Word for word, repeat each of the records below.

Collected data:

- - -

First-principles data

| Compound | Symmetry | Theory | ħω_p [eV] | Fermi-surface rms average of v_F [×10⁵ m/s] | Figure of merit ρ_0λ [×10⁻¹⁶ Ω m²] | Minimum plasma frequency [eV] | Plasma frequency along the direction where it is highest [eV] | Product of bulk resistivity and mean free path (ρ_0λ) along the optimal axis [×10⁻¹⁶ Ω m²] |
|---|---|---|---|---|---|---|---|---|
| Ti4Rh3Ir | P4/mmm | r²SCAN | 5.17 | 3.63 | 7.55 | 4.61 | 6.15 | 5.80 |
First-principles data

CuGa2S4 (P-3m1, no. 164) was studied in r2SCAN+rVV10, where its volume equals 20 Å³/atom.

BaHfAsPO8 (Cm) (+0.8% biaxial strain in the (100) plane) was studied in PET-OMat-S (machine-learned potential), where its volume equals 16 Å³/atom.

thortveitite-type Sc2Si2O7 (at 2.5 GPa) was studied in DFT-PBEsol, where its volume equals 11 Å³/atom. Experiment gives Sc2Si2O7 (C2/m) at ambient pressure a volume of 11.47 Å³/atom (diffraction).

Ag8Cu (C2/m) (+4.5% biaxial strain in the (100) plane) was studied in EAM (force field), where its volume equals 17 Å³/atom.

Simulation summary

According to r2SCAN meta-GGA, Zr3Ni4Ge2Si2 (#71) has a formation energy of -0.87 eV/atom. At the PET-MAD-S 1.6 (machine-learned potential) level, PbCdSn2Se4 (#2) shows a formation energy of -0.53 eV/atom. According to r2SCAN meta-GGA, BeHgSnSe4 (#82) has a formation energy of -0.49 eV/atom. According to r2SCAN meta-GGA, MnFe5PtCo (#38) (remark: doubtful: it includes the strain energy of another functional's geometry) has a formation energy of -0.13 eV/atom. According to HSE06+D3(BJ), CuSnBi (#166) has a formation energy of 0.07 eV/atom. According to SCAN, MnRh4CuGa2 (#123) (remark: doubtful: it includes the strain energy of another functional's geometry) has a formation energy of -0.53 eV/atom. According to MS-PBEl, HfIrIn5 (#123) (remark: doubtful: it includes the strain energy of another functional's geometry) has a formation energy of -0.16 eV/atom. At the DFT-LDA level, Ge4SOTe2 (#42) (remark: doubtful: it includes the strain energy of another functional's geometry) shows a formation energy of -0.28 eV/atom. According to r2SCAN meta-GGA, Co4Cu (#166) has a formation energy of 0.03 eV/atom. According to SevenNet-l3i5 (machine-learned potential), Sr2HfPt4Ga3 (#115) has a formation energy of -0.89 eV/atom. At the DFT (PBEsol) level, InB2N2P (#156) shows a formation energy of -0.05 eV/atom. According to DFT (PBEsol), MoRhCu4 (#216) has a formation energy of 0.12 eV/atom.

- - -

PROBLEM SOLUTION:
First-principles data

| Compound | Symmetry | Theory | ħω_p [eV] | Fermi-surface rms average of v_F [×10⁵ m/s] | Figure of merit ρ_0λ [×10⁻¹⁶ Ω m²] | Minimum plasma frequency [eV] | Plasma frequency along the direction where it is highest [eV] | Product of bulk resistivity and mean free path (ρ_0λ) along the optimal axis [×10⁻¹⁶ Ω m²] |
|---|---|---|---|---|---|---|---|---|
| Ti4Rh3Ir | P4/mmm | r²SCAN | 5.17 | 3.63 | 7.55 | 4.61 | 6.15 | 5.80 |
First-principles data

CuGa2S4 (P-3m1, no. 164) was studied in r2SCAN+rVV10, where its volume equals 20 Å³/atom.

BaHfAsPO8 (Cm) (+0.8% biaxial strain in the (100) plane) was studied in PET-OMat-S (machine-learned potential), where its volume equals 16 Å³/atom.

thortveitite-type Sc2Si2O7 (at 2.5 GPa) was studied in DFT-PBEsol, where its volume equals 11 Å³/atom. Experiment gives Sc2Si2O7 (C2/m) at ambient pressure a volume of 11.47 Å³/atom (diffraction).

Ag8Cu (C2/m) (+4.5% biaxial strain in the (100) plane) was studied in EAM (force field), where its volume equals 17 Å³/atom.

Simulation summary

According to r2SCAN meta-GGA, Zr3Ni4Ge2Si2 (#71) has a formation energy of -0.87 eV/atom. At the PET-MAD-S 1.6 (machine-learned potential) level, PbCdSn2Se4 (#2) shows a formation energy of -0.53 eV/atom. According to r2SCAN meta-GGA, BeHgSnSe4 (#82) has a formation energy of -0.49 eV/atom. According to r2SCAN meta-GGA, MnFe5PtCo (#38) (remark: doubtful: it includes the strain energy of another functional's geometry) has a formation energy of -0.13 eV/atom. According to HSE06+D3(BJ), CuSnBi (#166) has a formation energy of 0.07 eV/atom. According to SCAN, MnRh4CuGa2 (#123) (remark: doubtful: it includes the strain energy of another functional's geometry) has a formation energy of -0.53 eV/atom. According to MS-PBEl, HfIrIn5 (#123) (remark: doubtful: it includes the strain energy of another functional's geometry) has a formation energy of -0.16 eV/atom. At the DFT-LDA level, Ge4SOTe2 (#42) (remark: doubtful: it includes the strain energy of another functional's geometry) shows a formation energy of -0.28 eV/atom. According to r2SCAN meta-GGA, Co4Cu (#166) has a formation energy of 0.03 eV/atom. According to SevenNet-l3i5 (machine-learned potential), Sr2HfPt4Ga3 (#115) has a formation energy of -0.89 eV/atom. At the DFT (PBEsol) level, InB2N2P (#156) shows a formation energy of -0.05 eV/atom. According to DFT (PBEsol), MoRhCu4 (#216) has a formation energy of 0.12 eV/atom.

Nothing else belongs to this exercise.